Mechanical failures, an imbalance and the ensuing “violent act.”
Essentially, self-destruction.
And a dose of irony.
Or as officials call it, an “overspeed event.”
That’s the determination wind energy developer Exelon Wind Generation, turbine manufacturer Vestas and a third party have made after a months-long investigation into the root cause of a turbine’s collapse onto an Oliver Township farm field at the site of the state’s first utility-scale wind energy project. It happened on Feb. 25.
The turbines in Harvest 1 Wind Farm are eight years old. On the turbine that fell, near Berne and Gagetown roads, seals failed on all three cylinders in its pitch system, which controls how the turbine’s blades move back and forth, officials said.
The turbine exceeded designed rotation speeds – 14.4 rpm (revolutions per minute) is nominal, and at that speed, blade tips are moving at about 200 mph, according to Exelon. It created an imbalance as blades picked up speed. At the time of collapse, rotation speeds reached 18 rpm, officials said.
“At that high of an rpm, the thing just basically shook itself apart,” said Chris Higgins, an Exelon operations manager.
“It was a pretty violent act going on at that speed with an imbalance in the blades.”
Mark Van Diepenbeek, senior operations manager at Vestas, headquartered in Denmark, told county planners Wednesday the seal was worn on all three cylinders in the turbine.
“And it would take all three cylinders to be worn to cause this event,” Van Diepenbeek said.
Exelon says the pitch cylinder seals leaked internally and weren’t able to hold the blades out of the wind. A hydraulic pump also shut off, and oil pressure couldn’t be maintained, officials said.
It happened during an eight-hour period, according to Exelon.
“It was there, we just didn’t see it,” Higgins said. “We weren’t monitoring it at the time.”
Checking for such cylinder wear was not part of normal maintenance, officials said.
“We are finding wear and anything that’s showing wear will be replaced,” Van Diepenbeek said, adding recent inspections found wear on no more than one cylinder.
“May that become part of normal maintenance?” Planning Chair Clark Brock asked.
“Yes,” Van Diepenbeek said.
The company will now have remote, 24/7 monitoring of turbines, and that maintenance will be added, he said.
Adding to the irony, officials say a contributing factor to the collapse was wind speeds near 45 mph.

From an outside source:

Calculated properties

Calculations on the Ti-Ag-Pd-Zn compound Ti8AgPdZn2 (I4/mmm) (+1% uniaxial strain along [001]) with HISS yield a theoretical band gap of 0.00 eV. With r²SCAN, we obtain for the Ti-Ni-Al compound Ti2NiAl3 (Cmmm) (on the lattice of Ti2PtAl3) a theoretical band gap of 0.00 eV. Calculations on CClN (Pmmn) (at 1.5 GPa) with HSE06+D3 yield a theoretical band gap of 7.02 eV. With r2SCAN+rVV10, we obtain for C14N2H6SeS (P1) (at 4.5 GPa) a theoretical band gap of 1.48 eV. With HSE12, we obtain for Si3Ge5O16 (P1) (at 6 GPa) a theoretical band gap of 6.74 eV. Calculations on potassium rubidium silver bromide (KRb5Ag2Br4) (C2/m) (-0.75% uniaxial strain along [100]) with r²SCAN yield a theoretical band gap of 2.23 eV. Calculations on silver aluminum sulfide (Pna21) with DD-RSH-CAM yield a theoretical band gap of 4.04 eV. In the lab, AgAlS2 (I-42d) shows a band gap of 3.13 eV (single crystal, room-temperature gap). Calculations on tungsten cobalt palladium silicide (W2CoPd2Si4) (P3m1) with r²SCAN yield a theoretical band gap of 0.00 eV. Calculations on the Co-Pd compound CoPd3 (R-3m) with OFR2 yield a theoretical band gap of 0.00 eV. Calculations on Sr2SiS4 (Ama2) with HSE06 yield a theoretical band gap of 4.45 eV. Measurements on Sr2SiS4 (P21/m) find an optical gap of 4.35 eV (roughly, the onset of absorption, at an unstated temperature, by diffuse reflectance, on a powder). Calculations on sodium indium aluminum telluride (Na2InAlTe4) (I-4) with HSE06 yield a theoretical band gap of 2.56 eV. With r²SCAN, we obtain for cesium sodium iridium chloride (Cs2NaIrCl6) (Fm-3m) (on the lattice of Cs2AgIrCl6) a theoretical band gap of 1.92 eV. Calculations on the La-Pb compound La4Pb3 (R-3) with PBEsol yield a theoretical band gap of 0.00 eV. With r2SCAN+D3(BJ), we obtain for niobium tungsten molybdenum sulfide (NbWMoS6) (P3m1) (-3% uniaxial strain along [11-20]) a theoretical band gap of 0.00 eV. With HSE06, we obtain for the Sr-Ag-Al-Ga compound SrAgAl3Ga3 (P4mm) a theoretical band gap of 0.00 eV. Calculations on Ga2InAs2Sb (P3m1) with PBEsol yield a theoretical band gap of 0.00 eV. Calculations on Mo2CrRuN4 (P3m1) (P3m1 order with 9% unlike pairs) with HSE06 yield a theoretical band gap of 0.00 eV. Calculations on the Sc-Al compound Sc3Al (Pm-3m) with HSE06 yield a theoretical band gap of 0.00 eV. With PBEsol+DMFT, we obtain for MnBa2P2O8 (C2/m) (+0.8% biaxial strain in the (001) plane) a theoretical band gap of 4.70 eV. With LDA, we obtain for CdZn3Se3Te (Imm2) a theoretical band gap of 0.32 eV. With revPBE0, we obtain for AlGa2B2As5 (P1) (Cm order with 42% unlike pairs) a theoretical band gap of 1.96 eV. With GW (G₀W₀@PBE), we obtain for mercury gallium bromide (HgGaBr4) (P-1) (+4.5% biaxial strain in the (001) plane) a theoretical band gap of 4.26 eV. With HSE06, we obtain for Co3AgAl4 (P4/mmm) (at 6 GPa) a theoretical band gap of 0.00 eV. Calculations on strontium metasilicate (Pm-3m) (-1% biaxial strain in the (001) plane) with rSCAN yield a theoretical band gap of 3.78 eV. Calculations on B2 RuTi (Pm-3m) with PBEsol yield a theoretical band gap of 0.00 eV. Experimentally, RuTi (Pm-3m) has a band gap of 0 eV (B2, a metal, no gap). With LDA, we obtain for SnHf2S4Se2 (P3m1) (+0.75% biaxial strain in the (0001) plane) a theoretical band gap of 0.38 eV. Calculations on the Cu-Ag-Sn compound Cu3Ag2Sn (Amm2) (+3.6% uniaxial strain along [100]) with r²SCAN yield a theoretical band gap of 0.00 eV. With r²SCAN, we obtain for Al3MgZn4Rh4Ir4 (P-42m) a theoretical band gap of 0.00 eV. With PBEsol, we obtain for Sn2Hg2S3Te (P4mm) a theoretical band gap of 0.00 eV. With SCAN, we obtain for the Co-Ga compound CoGa2 (P4/mmm) a theoretical band gap of 0.00 eV. With B3LYP, we obtain for NaFeAlH6 (P312) (+1.5% biaxial strain in the (0001) plane) a theoretical band gap of 3.44 eV. With optB88-vdW, we obtain for iron rhodium silicide (Fe2Rh5Si) (Pbam) a theoretical band gap of 0.00 eV.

“Any lower than that, the winds wouldn’t have had enough force to push the blades into that position which created an overspeed,” Van Diepenbeek said.
However, the explanation left county planners with some uncertainty.

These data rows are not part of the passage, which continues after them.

Simulation summary

spinel MgAl2S4
functional: SevenNet-0+D3(BJ) (machine-learned potential)
lowest optical phonon frequency at Γ (imaginary shown as negative): 119.2 cm-1

Cu3In (P-3m1)
functional: WC
Fermi velocity averaged over the Fermi surface: 8.905 10⁵ m/s

FeAu7 (I4/mmm), under uniaxial strain of +2% in the [110] direction
functional: LDA
D(E) averaged from about 0.4 eV below to about 0.4 eV above EF: 0.739 states/eV per atom
largest local spin magnetic moment μ_spin: 2.923 Bohr magnetons

InN, +1.5% strain along [1-100], no Poisson relaxation
functional: LDA
lowest optical phonon frequency at Γ (imaginary shown as negative): 85.53 cm-1

TaNbN2 (Imm2), +3% uniaxial strain along [001], other dimensions held
functional: GGA-PBE
⟨dNN⟩: 2.244 Å
shortest Nb–neighbor distance in the first coordination shell: 2.246 Å
d_max from Nb to its first coordination shell: 2.272 Å

Ge2Si (P3m1), +2% uniaxial strain along [11-20], other dimensions held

Member John Nugent asked Van Diepenbeek whether a turbine that exceeds designed rotation will always result in catastrophic failure.
“I can’t answer that question,” Van Diepenbeek said.
“Typically – do you expect it to?” Nugent said. “That’s a pretty thin line.”
Exelon Spokesperson Kristen Otterness says the company is fully committed to ensuring an event that happened in the Harvest Wind Farm “doesn’t happen anywhere else across our fleet,” and that Exelon has “shared this information with the industry.”
“Worldwide, this is the first (failure)” for the V82 model turbine,” Van Diepenbeek said.
The turbine was valued at $1.5 million, Exelon says. The company said in March it hadn’t made a decision on whether it will be replaced.